Physics, Academia and Princeton Consultants

Friday, January 3, 2020

A former colleague recently offered “some controversial and unpopular advice on ultimately succeeding in academia” in University Business, which covers college and university management of enrollment, IT, facilities and academic affairs.

In “Why You Should Not Become an Adjunct--Yet,” Dr. Matthew Wright, chair of the Department of Physics at Adelphi University, encourages aspiring professors to leave the traditional academic career path and work in the private sector for a time. He was compelled to write the article after learning that many PhD’s awaiting full-time faculty positions obtain food from soup kitchens because of need. Through the right job, Matthew counsels, academics can earn much better income and moreover “develop an arsenal of skills and a network of people.”

Matthew writes, "Before I became a professor, I took my doctorate and found a job at Princeton Consultants. It’s an excellent firm. Each consultant did wonderful work. It was filled with intelligent, friendly people—many of whom had doctorates. Now, as a professor, I reference my work at that consulting firm more times than I can count."

When Matthew joined our firm, he was like many of our consultants: about 33% of our staff has earned a PhD (another third has a Masters) and 40% has a degree in Physics. For more than 35 years, Princeton Consultants has hired physicists and quantitative scientists with outstanding academic track records. Visit www.princeton.com/physics to learn more and view conversations.

“Physicists are malleable and can solve almost any problem,” Matthew says in conversation, and points out that our firm teaches them vital skills such as learning from a business’s subject matter experts, harnessing the problem-solving mindset in a meeting, and getting buy-in from clients. Many university students want to hand in the “perfect” paper, he observes, which is not realistic. Consulting work can teach them how to “build up” to a solution.

At Princeton Consultants, Matthew worked on a variety of strategic and operational projects for Fortune 500 companies. He admired our highly successful Rapid Application Delivery (RAD) sessions, an organized approach for turning top management vision into well-defined action plans, with a thorough analysis of issues and risks for each one. Matthew uses the methodology and umbrella of skills almost daily as a professor to overcome students’ tendency to fail to focus on deliverables.
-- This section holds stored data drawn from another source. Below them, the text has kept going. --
Q: What does HSE give for a Si vacancy near the interface of HfO2 on Si(001) (0.3 Å into the Si from interface 1, the upper (001) face of Si against HfO2, at a site bonded to 2 O + 2 Si) (remark: one site in one model; a metastable level; includes a wider rearrangement of the stack; not converged with the cell's size; this method missed its lab check)?
A: The trap energy ET − EV for the -1/-2 transition, referenced to the Si valence band is 0.82 eV, the E_CBM(Si) − ε(-1/-2) is 0.31 eV, the trap energy ET − EV for the -1/-2 transition, with respect to the a-HfO2 valence band is 2.99 eV and the CTL (-1/-2) depth below the a-HfO2 CBM is 2.56 eV.

Q: What does TASK give for ordinary Si–Si bond in the vicinity of the Si(001)/Si4O5N2 interface (1.0 Å into the Si from interface 1, at a site bonded to 1 O + 3 Si) (remark: one site in one model; one charge is only metastable; the same calculation in HSE06 missed its lab check)?
A: The trap energy ET − EV for the +2/0 transition, referenced to the Si valence band is -1.04 eV.

Q: What does HSE give for V_O near the interfaces of a HfO2/SiO2 bilayer on Si(001) (0.2 Å into the Si from interface 4, the lower (001) face of Si against SiO2, at a site bonded to 2 Si) (remark: one site in one model; one charge is only metastable; this method missed its lab check)?
A: The trap energy ET − EV for the 0/-1 transition, referenced to the Si valence band is 2.64 eV, the E_CBM(Si) − ε(0/-1) is -1.51 eV, the trap energy ET − EV for the 0/-1 transition, with respect to the a-HfO2 valence band is 5.85 eV, the CTL (0/-1) depth below the a-HfO2 CBM is -0.30 eV, the trap energy ET − EV for the 0/-1 transition, with respect to the a-SiO2 valence band is 6.41 eV and the CTL (0/-1) depth below the a-SiO2 CBM is 1.06 eV.

Q: What does TASK give for a Si dangling bond (three O back bonds) near the SiO2/Si(001) interface (model 2) (2.6 Å into the a-SiO2 from interface 1) (remark: one site in one model; one charge is only metastable; the same calculation in HSE06 missed its lab check)?
A: The trap energy ET − EV for the 0/-1 transition, referenced to the Si valence band is 1.54 eV.

Q: What does HISS give for interstitial hydrogen near the Si3N4/Si(001) heterointerface (0.2 Å from interface 2 into the Si, q = +1: bonded to 1 N, q = -1: bonded to 1 Si) (remark: one site in one model; one charge is only metastable; includes a wider rearrangement of the stack; its depth differs with its charge; the same calculation in HSE06 missed its lab check)?
A: The trap energy ET − EV for the +1/0 transition, referenced to the Si valence band is 3.68 eV and the trap energy ET − EV for the +1/-1 transition, referenced to the Si valence band is 1.93 eV.

Q: What does HSE give for a Si vacancy near the interface of coherently strained Si0.75Ge0.25 on a Si(001) substrate (depth 2.1 Å in Si0.75Ge0.25 from interface 1, 4 Si nearest neighbours) (remark: one site in one model; one charge is only metastable; a nearby site is lower; a lower state of another sort isn't counted; this method missed its lab check)?
A: The trap energy ET − EV for the +1/0 transition, referenced to the Si valence band is 0.05 eV and the E_CBM(Si) − ε(+1/0) is 1.08 eV.

Task: estimate the TASK result for the H interstitial near the interfaces of a Hf0.5Zr0.5O2/SiO2/Si(001) gate stack (1.4 Å into the amorphous Hf0.5Zr0.5O2 from interface 3, the second interface of SiO2 with Hf0.5Zr0.5O2, bonded to 1 O at charge +1, bonded to 1 Hf + 1 Zr at charge -1) (remark: one site in one model; not converged with the cell's size; the same calculation in HSE06 missed its lab check).
Answer: trap energy ET − EV for the +1/-1 transition, referenced to the Si valence band 0.17 eV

Computed values

Task: estimate the HSE06 hybrid DFT result for Rh substituting for Nb in palmierite-type Ba3Nb2O8 (R-3m) (1 in 4).
Answer: theoretical HOMO-LUMO gap 2.599 eV

Q: What does rVV10 give for Sn$_{3}$PtS$_{6}$Se$_{2}$ (P3m1, no. 156)?
A: The theoretical HOMO-LUMO gap is 0.092 eV.

Task: estimate the DFT-LDA result for a neutral Sb-on-In antisite (site 2 of 3) in In3AlAs2Sb2 (P1) (32-atom cell).
Answer: theoretical HOMO-LUMO gap 0.000 eV

Q: What does HSE12s give for neutral antisite indium on the phosphorus sublattice (next to 4 In) in In$_{5}$GaP$_{2}$As$_{4}$ (P3m1, no. 156) (supercell size: 36 atoms) (remark: doubtful: the moment doesn't fit the electron count, so bands are partly filled on this k-mesh)?
A: The theoretical HOMO-LUMO gap is 0.000 eV, the net magnetic moment of the simulation cell (spin only) is 1 μ_B and the maximum atom-resolved spin moment is 0.121 μ_B.

Task: estimate the r2SCAN+D3(BJ) result for a neutral vacancy on the hafnium sublattice (site 4 of 4) in Hf$_{4}$TiS$_{4}$Se$_{6}$ (P3m1, no. 156) (supercell size: 45 atoms).
Answer: theoretical HOMO-LUMO gap 0.000 eV

Task: estimate the DFT-LDA result for indium at the gallium position (site 5 of 7) in Ga$_{7}$P$_{3}$As$_{3}$Sb (R3m, no. 160) (1 of 21 replaced).
Answer: theoretical HOMO-LUMO gap 0.000 eV

Q: What does DFT (PBEsol) give for cadmium at the silver position (site 1 of 2) in Ag$_{2}$HgGeTe$_{4}$ (I-4, no. 82) (1 of 8 replaced)?
A: The theoretical HOMO-LUMO gap is 0.000 eV.

Task: estimate the TASK result for a neutral copper interstitial in lithium tetrahydroborate phase III (supercell size: 48 atoms).
Answer: theoretical HOMO-LUMO gap 1.495 eV

Q: What does GFN1-xTB (tight binding) give for H substituting for Ge in hexagonal-diamond Ge (P63/mmc) (1 in 48)?
A: The theoretical HOMO-LUMO gap is 0.000 eV.

Q: What does HSE06 hybrid DFT give for vanadium at the aluminum position (next to 1 N) in Al$_{6}$C$_{3}$N$_{2}$ (R-3m, no. 166) (1 of 24 replaced) (remark: doubtful: the moment doesn't fit the electron count, so bands are partly filled on this k-mesh)?
A: The theoretical HOMO-LUMO gap is 0.000 eV, the net magnetic moment of the simulation cell (spin only) is 2.5 μ_B and the maximum atom-resolved spin moment is 1.861 μ_B.

Q: What does HSE06 hybrid DFT give for a neutral vacancy on the indium sublattice (site 3 of 5) in In$_{2}$PAs (Pmm2, no. 25) (supercell size: 32 atoms) (remark: doubtful: the moment doesn't fit the electron count, so bands are partly filled on this k-mesh)?
A: The theoretical HOMO-LUMO gap is 0.000 eV, the net magnetic moment of the simulation cell (spin only) is 1.5 μ_B and the maximum atom-resolved spin moment is 0.332 μ_B.

Task: estimate the DFT (PBEsol) result for MnFe2Al (I4/mmm).
Answer: theoretical HOMO-LUMO gap 0.029 eV

Q: What does r2SCAN meta-GGA give for germanium at the nitrogen position (site 3 of 4) in In$_{3}$N$_{2}$P (P1, no. 1) (1 of 8 replaced)?
A: The theoretical HOMO-LUMO gap is 0.000 eV.

Q: What does HSE12s give for a neutral Mo interstitial in CaMo6Te6 (P-6) (26-atom cell)?
A: The theoretical HOMO-LUMO gap is 0.000 eV, the net magnetic moment of the simulation cell (spin only) is 2 μ_B and the maximum atom-resolved spin moment is 3.648 μ_B.

Q: What does rVV10 give for zirconium at the titanium position in TiSn$_{3}$S$_{2}$Se$_{6}$ (P3m1, no. 156) (1 of 4 replaced)?
A: The theoretical HOMO-LUMO gap is 0.076 eV.

Task: estimate the r2SCANh result for Pb substituting for Ga (site 2 of 2) in BaGa4O7 (Pmn21) (1 in 16).
Answer: theoretical HOMO-LUMO gap 1.570 eV, net magnetic moment of the simulation cell (spin only) 1 μ_B and maximum atom-resolved spin moment 0.314 μ_B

crystal, symmetry, method, total magnetic moment per atom [μ_B/atom]
RbBiS2, "P21/c, no. 14", r2SCAN+rVV10, 0.00
Cs4Te2Se3S, "P21/m, no. 11", r2SCAN+rVV10, 0.00
CsSbS2, C2/c, r2SCAN+rVV10, 0.00
K3CuSi4, Ama2, DFT (r2SCAN), 0.00
RbNbO3, C2/m, DFT (r2SCAN), 0.00
CrB-type SrSi, -, DFT (r2SCAN), 0.00
PdSn4, "Ccce, no. 68", DFT (r2SCAN), 0.00
Hg4As2BrCl, "Pmma, no. 51", r2SCAN+rVV10, 0.00
Sc(CN2)F, "C2/m, no. 12", hybrid DFT (HSE06), 0.00
AgSnSb, P213, DFT (PBEsol), 0.00
Ca4GeS5, I4/mmm, hybrid DFT (HSE06), 0.00
Li3B7O12, "P-1, no. 2", DFT (r2SCAN), 0.00
ScHfAsTe2, "R3m, no. 160", r2SCAN+rVV10, 0.00
NaAsS2, "C2/c, no. 15", DFT (PBEsol), 0.00
Sr2NbN3, "C2/c, no. 15", r2SCAN+rVV10, 0.00
RbAu5P2, I4/mmm, DFT (r2SCAN), 0.00
LiMgHgCd, "F-43m, no. 216", DFT (r2SCAN), 0.00
RbBr3, "R-3m, no. 166", DFT (r2SCAN), 0.00
BaCaNb4O8, "P-1, no. 2", DFT (r2SCAN), 0.00
Si2CN2H2, "Cmc21, no. 36", DFT (r2SCAN), 0.00
Ag4P2S7, C2/c, hybrid DFT (HSE06), 0.00
BeMoSe2S, P3m1, HSE06+D3, 0.00
L12 Pt3Pb, Pm-3m, DFT (r2SCAN), 0.00
Zn2Pt3O8, "P63mc, no. 186", DFT (r2SCAN), 0.00
NaLi2AsS4, Pna21, DFT (r2SCAN), 0.00
BiAuS2, "R-3m, no. 166", r2SCAN+D4, 0.00
BSeS, "Aea2, no. 41", DFT (r2SCAN), 0.00
Sc2B3H, "Cmcm, no. 63", DFT (r2SCAN), 0.00
CsCl-type KH, Pm-3m, rev-vdW-DF2, 0.00
zinc-blende InP, F-43m, hybrid DFT (HSE06), 0.00
NaSr4Nb3O12, "R-3, no. 148", DFT (r2SCAN), 0.00
Ti4SnN3, "P63/mmc, no. 194", DFT (r2SCAN), 0.00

## 3C-SiC, Ge_Si
DFT (r2SCAN) results
Bader charge of the Ge atom (defect charge 0): 1.52 e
First-principles data

Sn₄PbS₅ in I4 was studied in DFT (PBEsol), where its lowest optical phonon at the zone centre (negative if imaginary) equals 23.77 cm⁻¹.
Within optB88-vdW, I substituting for Te (site 1 of 2) in mitrofanovite Pt3Te4 in R-3m (1 in 16) is found to have a density of states within about 0.4 eV of the Fermi level of 0.367 states/eV per atom.
A neutral Sc vacancy defect (14-fold site) in ZnCu₂IrSc₄ in R3̄m (32-atom supercell, referenced to the pure elements) was studied in PET-OMat-S (machine-learned potential), where its formation energy equals 2.55 eV.
Cs2AsPS6 in Imm2 was studied in hybrid DFT (HSE06), where its bulk modulus equals 7 GPa.
Within HSE06+D3, an ultrathin sheet of MoW₂S₄Te₂ in Cm (1L) (remark: doubtful) is found to have an ionization potential of 5.12 eV.
Sb substituting for Se (next to 2 Mo and 1 W) in a sheet of WMoS2Se2 (1 in 12) was studied in DFT (r2SCAN) (remark: doubtful: the k-mesh, or the interpolation on it, may be too coarse), where its mean distance from the doped site to its 3 nearest neighbours equals 2.768 Å.
Within hybrid DFT (HSE06), a neutral Al vacancy (12-fold site) in TiRhAl5 in P4/mmm (28-atom cell, from the pure elements) (remark: doubtful: it includes the strain energy of another functional's geometry) is found to have a formation energy of 1.75 eV.
Al₂CoRh in P4/mmm was studied in DFT (r2SCAN) (remark: doubtful), where its volume equals 12.4 Å³ per atom.
a Cr₃Ca₂O₈(110) slab in C2/m (10.2 Å thin film) was studied in DFT (r2SCAN), where its electron affinity equals 4.63 eV.
an AlV₈(110) slab in I4/mmm (18.9 Å thin film) was studied in DFT (PBEsol), where its work function equals 4.86 eV.
Within DFT (PBEsol), Ir substituting for Ru in NbRu2Al in Fm-3m (1 in 16) is found to have a density of states within about 0.4 eV of the Fermi level of 0.265 states/eV per atom.
Within vdW-DF-C09, a neutral Cu vacancy defect in Cu₂PtC₆N₈H₆ in P3̄m1 (periodic cell with 69 atoms) is found to have a calculated widest gap near the Fermi level of 2.683 eV and a calculated gap between filled and empty levels of 0.000 eV.
K₂CsHSe₂O₈ in Cm was studied in AM05, where its mean electron effective mass equals 0.62 electron masses.
Within hybrid DFT (HSE06), BeCd2SeTe2 in Imm2 is found to have a formation energy of -0.55 eV per atom.
Sn4S3Se4Te in R3m was studied in hybrid DFT (HSE06), where its calculated widest gap near the Fermi level equals 0.641 eV and its calculated gap between filled and empty levels equals 0.641 eV.
Within r2SCAN+rVV10, a neutral Zn vacancy (site 5 of 8) in Zn8STe7 in R3m (48-atom cell) is found to have a calculated gap between filled and empty levels of 0.000 eV.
Computed values

| Formula | Space group | Case | Theory | Result | experimental value |
|---|---|---|---|---|---|
| MgBe2B2C | I4/mmm | - | r2SCAN | computed energy band gap 0.00 eV | - |
| Pb2GeS4 | P2_1, no. 4 | - | r2SCAN+rVV10 | ε(0) 33.1 | - |
| La3WO6(BO3) | P63 | - | r2SCAN | volume 13.6 Å³/atom | volume = 13.25 Å³/atom (diffraction) |
| α-quartz-type GaAsO4 | - | - | r2SCAN+rVV10 | volume 13.3 Å³/atom | volume = 13.63 Å³/atom (293 K, diffraction) |
| Al2Pt2Ba | P4/nmm, no. 129 | - | PBEsol | formation energy -0.87 eV atom⁻¹ | - |
| K4Li3Be3BF16 | P-43n, no. 218 | - | r2SCAN+rVV10 | calculated density 2.20 g/cc; E_coh 4.82 eV atom⁻¹ | - |
| NbGaO4 | P2/c, no. 13 | - | r2SCAN+rVV10 | calculated density 5.96 g/cc; formation energy with respect to competing phases -21 meV atom⁻¹; E_coh 6.16 eV atom⁻¹ | - |
| Cu2NiSn | F-43m | - | r2SCAN+rVV10 | calculated density 9.53 g/cc; formation energy with respect to competing phases 90 meV atom⁻¹; E_coh 4.19 eV atom⁻¹; total DOS at the Fermi energy 0.36 per eV per atom | - |
| Ga | Fm-3m, no. 225 | non-spin-polarized | r2SCAN | calculated density 6.49 g/cc; E_coh 2.70 eV atom⁻¹; total DOS at the Fermi energy 0.40 per eV per atom | Ga (Cmce): cohesive energy = 2.78 eV per atom (0 K); Ga (α, Cmce): density = 5.9 g/cm³ |
| MoBeB4 | P6/mmm | - | PBE | net magnetization 0.00 μB per atom | - |
| alpha-LiGaO2 | R-3m | - | r2SCAN | largest principal effective mass of holes 1.71 m_e; energy separation to the next band at the valence band maximum 1.03 eV; minimum interband spacing to the next-higher band over near-edge electron states 2.93 eV; minimum splitting between the top two valence bands near the VBM 0.11 eV; energy separation between the CBM and the opposite-spin conduction band edge 0.00 eV; energy separation between the VBM and the opposite-spin valence band edge 0.00 eV | - |
| ZnBeSe2 | Pmc21 | - | a calculation of effective masses (r2SCAN on HSE06's structure, without spin-orbit coupling) | r²SCAN mean hole effective mass m_h* 0.62 m_e; m*_DOS,e 0.26 m_e; lightest principal electron mass 0.20 m_e; electron effective mass in the heaviest direction 0.28 m_e; energy of the next band above the CBM at the same k-point, relative to the CBM 0.32 eV; hole density-of-states effective mass 0.83 m_e | - |
| InHo2Li | Fm-3m, no. 225 | - | PBEsol, at 300 K with vibrations | vibrationally corrected PBEsol equilibrium volume at 300 K 24.71 Å³/atom | - |
| TiNa2O3 | P-1, no. 2 | - | HSE06, of the electrons alone, at long wavelengths | refractive index n 1.902; birefringence δ 0.269 | - |
| ZnBeSi4O10 | P2 | - | r2SCAN | volume 12.9 Å³/atom | - |
| ScGe | Cmcm, no. 63 | - | r2SCAN, from the Fermi surface | directionally averaged Drude plasma energy 4.01 eV | - |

Calculated properties

## cubic gallium(III) phosphide
GW (G0W0@PBE) results
computed band gap: 1.98 eV
expt.: band gap 2.25 eV (zincblende, indirect)

## ordered Hf$_{0.5}$Zr$_{0.5}$SeTe (No. 10), substitutional S on the Te site (S$_{Te}$), site fraction 1/8
rVV10 results
energy of substitution: -1.32 eV

## L10 iron platinum (No. 123), (110)-oriented surface, film thickness 11.4 Å
DFT-PBEsol results
density of electronic states g(E) within roughly 0.2 eV on either side of the Fermi level: 0.889 states/eV per atom
largest local spin magnetic moment μ$_{spin}$: 3.055 Bohr magnetons

## indium pyrosilicate (No. 12)
PBEsol+D3(BJ) results
formation enthalpy: -2.39 eV/atom

## PbSiCS (No. 160), 2D slab, layer number N = 1
HSEsol results
computed direct band gap: 1.159 eV

## HfZr2CN2 (Imm2), (010) surface, 9.2 Å film
DFT-PBE results
electron work function: 2.49 eV

## C (Fd-3m)
revPBE results
V/N: 5.7 A^3/atom
expt.: volume 5.67 Å³/atom (293 K, diffraction)

## CsRbGeF$_{6}$ (No. 216)
DFT-PBE results
unit-cell edge length a: 9.008 Å
mass per unit volume: 3.680 g/cm3
average nearest-neighbor distance: 2.142 Å
minimum atomic pair distance r$_{min}$: 1.837 Å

First-principles data

| formula | space group | case | method | result | experimental value |
|---|---|---|---|---|---|
| AlBN2 | R3m | (11-20) surface, 4.3 Å film | GGA-PBEsol | CBM depth below vacuum 4.0 eV | - |
| Cd4Se3Te | P3m1 | P replacing Se (site 1 of 3), 1-in-12 doping, with +2.4% equibiaxial strain parallel to (0001) | GGA-PBE | calculated largest spacing between adjacent energy levels near the Fermi level 0.330 eV; calculated E_LUMO − E_HOMO 0.000 eV | - |
| ceria (CeO2) | Fm-3m | - | GGA-PBE | calculated bandgap energy 2.0 eV | band gap = 3.23 eV (fluorite, diffuse reflectance) |
| V3Ga | Cmmm | - | MACE-MPA-0 (machine-learned potential) | enthalpy of formation -0.1 eV atom⁻¹ | - |
| TiMoN2 | P-3m1 | (10-10) surface, 4.9 Å film | DFT-LDA | DOS within ~0.2 eV of E_F 0.529 states/eV per atom | - |
| PbSnSSe | R3m | (11-20) facet, 6.4 Å slab | GGA-PBE | specific surface energy 0.3 J m-2 | - |
| NbSeTe | P-3m1 | nanosheet, 1 layer thick | PBE+D3(BJ) | DOS within ~0.2 eV of E_F 1.035 states/eV per atom | - |
| LuSH | P4/nmm | neutral H vacancy, 24-atom cell, from the pure elements | GGA-PBE | E_f 1.1 eV | - |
First-principles data

## Ga7P6Sb (space group Cm)
PBEsol results
E_f: -0.3 eV atom⁻¹

## Ti2Fe3Co2 (space group Cm)
MACE-MPA-0 (machine-learned potential) results
E_f: -0.1 eV atom⁻¹

## CBr2S4 (space group Pna21)
HSE06 results
remark: doubtful: it includes the strain energy of another functional's geometry
E_f: 0.1 eV atom⁻¹

## Hf6Ga2C (space group P4/mmm)
r2SCAN-L results
remark: doubtful: it includes the strain energy of another functional's geometry
E_f: -0.4 eV atom⁻¹

## AlSbSe2Te (space group P3m1)
RPA@r2SCAN results
E_f: -0.5 eV atom⁻¹

## WTiNb2O8 (space group Cm)
r2SCAN results
E_f: -2.7 eV atom⁻¹

## ScCoZn (space group Imma)
r2SCAN results
E_f: -0.3 eV atom⁻¹

## Ca3AsBrCl2 (space group P4/mmm)
revTPSS results
E_f: -2.0 eV atom⁻¹

## Zr3TiPt4Pd8 (space group I4/mmm)
HSE06 results
E_f: -1.0 eV atom⁻¹

## CdIn7 (space group Fm-3m)
HSE06 results
remark: doubtful: it includes the strain energy of another functional's geometry
E_f: 0.0 eV atom⁻¹

## SnSi3C2Ge2 (space group Cm)
WC results
remark: doubtful: it includes the strain energy of another functional's geometry
E_f: 0.3 eV atom⁻¹

## HfTiCl6 (space group Fm-3m)
r2SCAN results
E_f: -1.9 eV atom⁻¹

## CoAu2CuBi2 (space group C2/m)
SOGGA results
remark: doubtful: it includes the strain energy of another functional's geometry
E_f: 0.1 eV atom⁻¹

## Y2Mn3CoPb4 (space group P-4m2)
PET-OMat-S (machine-learned potential) results
remark: not the ground state
E_f: 0.1 eV atom⁻¹

## Ir3Rh3Pt2Al8 (space group Fmm2), Fmm2 order with 57% unlike pairs
PBEsol results
E_f: -1.0 eV atom⁻¹

## Rb2ScSbS4 (space group P2/m)
HSE06 results
E_f: -1.3 eV atom⁻¹

## TaO2 (tantalum dioxide) (space group Fm-3m)
PBEsol results
E_f: -2.4 eV atom⁻¹

## Sn5Ge10Si (space group P3m1)
AM05 results
remark: doubtful: it includes the strain energy of another functional's geometry
E_f: 0.1 eV atom⁻¹

## Zr3Cu4SiGe (space group P-6)
HSE06 results
remark: doubtful: it includes the strain energy of another functional's geometry
E_f: -0.5 eV atom⁻¹

## MgLi2SiS2Se2 (space group C2)
LDA results
E_f: -1.2 eV atom⁻¹

## ZnGa2AsPO7 (space group R3)
r2SCAN results
E_f: -1.7 eV atom⁻¹

## PbZn2O3 (space group Immm)
HSE06 results
E_f: -1.2 eV atom⁻¹

## Ca3CdZn2N2As2 (space group Pm)
r2SCAN results
E_f: -0.8 eV atom⁻¹

## Sr3PbH2 (space group Cmcm)
PBEsol results
E_f: -0.6 eV atom⁻¹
formula	symmetry	system	functional	result
Zr2VS4Te2	Cm	-	r2SCAN+D3(BJ)	density of states within about 0.4 eV of the Fermi level 0.357 states/eV per atom; spin polarisation near the Fermi level 60.25 %; largest spin moment on one atom 1.511 μB
trigonal ordered Cd0.5Hg0.5Te	P3121	lithium atom occupying a mercury lattice site, 1-in-9 replacement	r2SCAN meta-GGA	substitution energy -0.67 eV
Calculations on CdBaPoO in #186 with r²SCAN+rVV10 yield an O 2p orbital occupancy per atom of 5.3 and an O 2p-band center vs. VBM (occupied states) of -2.02 eV.
Calculations on Au2BaSi in #6 with r2SCAN yield an unscreened plasma energy of the conduction electrons of 2.95 eV, a lowest principal unscreened plasma frequency of 1.03 eV, a first (lowest) plasmon energy of 9.22 eV, a solar absorptivity of the opaque material of 54 %, a T_vis of a 10 nm film of 36 % and an energy width ΔE of the hyperbolic window of 0.00 eV.
Calculations on RuNiZr2Sb2 in #122 with r2SCAN yield an energy separation between the two highest valence bands of 0.14 eV.
With r2SCAN, we obtain for ZrSc2 in #63 a mean Bader effective charge QB of Sc of 0.97 e and a mean Bader effective charge QB of Zr of -1.94 e.
Calculations on CuNi4Mn in #11 with r2SCAN yield a mean Bader effective charge QB of Mn of 0.68 e, a mean Bader effective charge QB of Ni of -0.14 e and a mean Bader effective charge QB of Cu of -0.11 e.
With r²SCAN+rVV10, we obtain for La7GaBi2N2 in I4/mmm a N(EF) with SOC of 0.65 per eV per atom.
Calculations on NaAlAsO4F in #15 with r2SCAN yield an absolute value of the nuclear quadrupole coupling constant of aluminum of 6.00 MHz, a highest NQR transition frequency for Al of 1.74 MHz, a principal component of the electric field gradient at the arsenic site of -1.54 ×10²¹ V/m², a ηQ(As) of 0.29, an absolute value of the nuclear quadrupole coupling constant of arsenic of 11.6 MHz and a highest NQR transition frequency for As of 5.89 MHz.
Calculations on Ga2SnI6 in R3 with r²SCAN+rVV10 yield an energy separation between the two highest valence bands of 0.87 eV.
Calculations on Ga3CuCa2 in #25 with r2SCAN yield a free-carrier plasma frequency of 5.39 eV, a √⟨v_F²⟩ of 7.71 ×10⁵ m/s, a product of resistivity and mean free path of 13.7 ×10⁻¹⁶ Ω m², a lowest free-carrier plasma energy of 3.92 eV, a maximum plasma frequency of 7.09 eV and a resistivity scaling figure of merit ρλ for the best axis of 8.69 ×10⁻¹⁶ Ω m².
With r²SCAN+rVV10, we obtain for YCs3Sb2 in #72 a me* along a of 0.44 m0, a me* along b of 0.61 m0 and an electron effective mass along [001] of 0.69 m0.
Calculations on Al2Ag12Mg5 in #12 with r2SCAN yield a Fermi-level density of states of 0.27 per eV per atom.
Calculations on Rb2MgNiH6 in P-3m1 with r²SCAN shifted to the HSE06 gap yield a n∞ of 1.84, an electronic part of the relative permittivity (εel) of 3.39, a refractive index at 589 nm of 1.96, a zero-frequency electronic birefringence Δn(0) of 0.180, a Δn at 589 nm of 0.271 and an Abbe number Vd of 6.7.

* hydroxylated bixbyite In2O3(111), with 3.4 bridging OH per nm², reaction OH* + EtSH → SEt* + H2O (surface group's replacement), 1.78 nm² cell: r2SCAN+rVV10 length of the new In-S bond in the product 2.69 Å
Computed values

At the HSE06 level, tetragonal Ca14YRuO4(O2)14 (space group I-4m2, no. 119) shows a calculated energy gap of 1.49 eV.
PET-OMAD-S (machine-learned potential) gives 312 MAX phase Ti$_{3}$C$_{2}$Ge (+1.2% biaxial strain in the (0001) plane) an average volume per atom of 12.2 Å³ per atom.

DFT results

We ran ωB97M-V//ωB97X-D3(BJ) on the gas-phase dissociation InMe2(SiH3)⁺ → InMe(SiH3) + CH3⁺ (remark: not checked against measurements) and found that its 0 K dissociation energy is 4.45 eV.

First-principles data

## a free-standing (010) film of 5 cation layers cut from polar orthorhombic (Pmn21) HfO2, indexed on a 3.4 × 5.1 × 3.8 Å cell, bare
HSE06 on r²SCAN+rVV10 geometries results
remark: this method missed its lab check; the k-mesh can miss a band edge
bulk-referenced ionization potential on the side with the higher vacuum level: 9.21 eV
ionisation potential from the bulk valence band maximum at the lower-vacuum-level face: 8.50 eV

Computed values

Task: estimate the DFT (PBEsol) result for Ga6NSb2PAs2 (Pm) (remark: doubtful: the cell and its end members may not have kept one structure).
Answer: enthalpy of mixing ΔH_mix from the Pm end members Ga6NP3As2 and Ga6NSb3As2 31.02 meV/atom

Matthew says he could not write well when he joined Princeton Consultants, and it was an obstacle to success. Firm leaders gave him training practices for writing that he found invaluable. Now Matthew skillfully writes scholarly articles and presentations, grant applications, and teaching materials. He is also active on Twitter.

After leaving our firm, Matthew performed further post-doc studies at Harvard and then joined the faculty at Adelphi. Over the years, other members of Princeton Consultants, after thriving at our firm, have rejoined academia as a professor or researcher.

In early 2019, Matthew invited his friend and former colleague, Princeton Consultants Director Bob Steen—who holds a PhD in Space Physics and Astronomy—to speak to Adelphi students about the benefits of a career in consulting. Bob’s talk (pictured above) was a hit, Matthew wrote, affirming the career advice he offers in University Business. It is quite gratifying to read that his experience at Princeton Consultants was so enjoyable and edifying that he recommends it to students at Adelphi and beyond.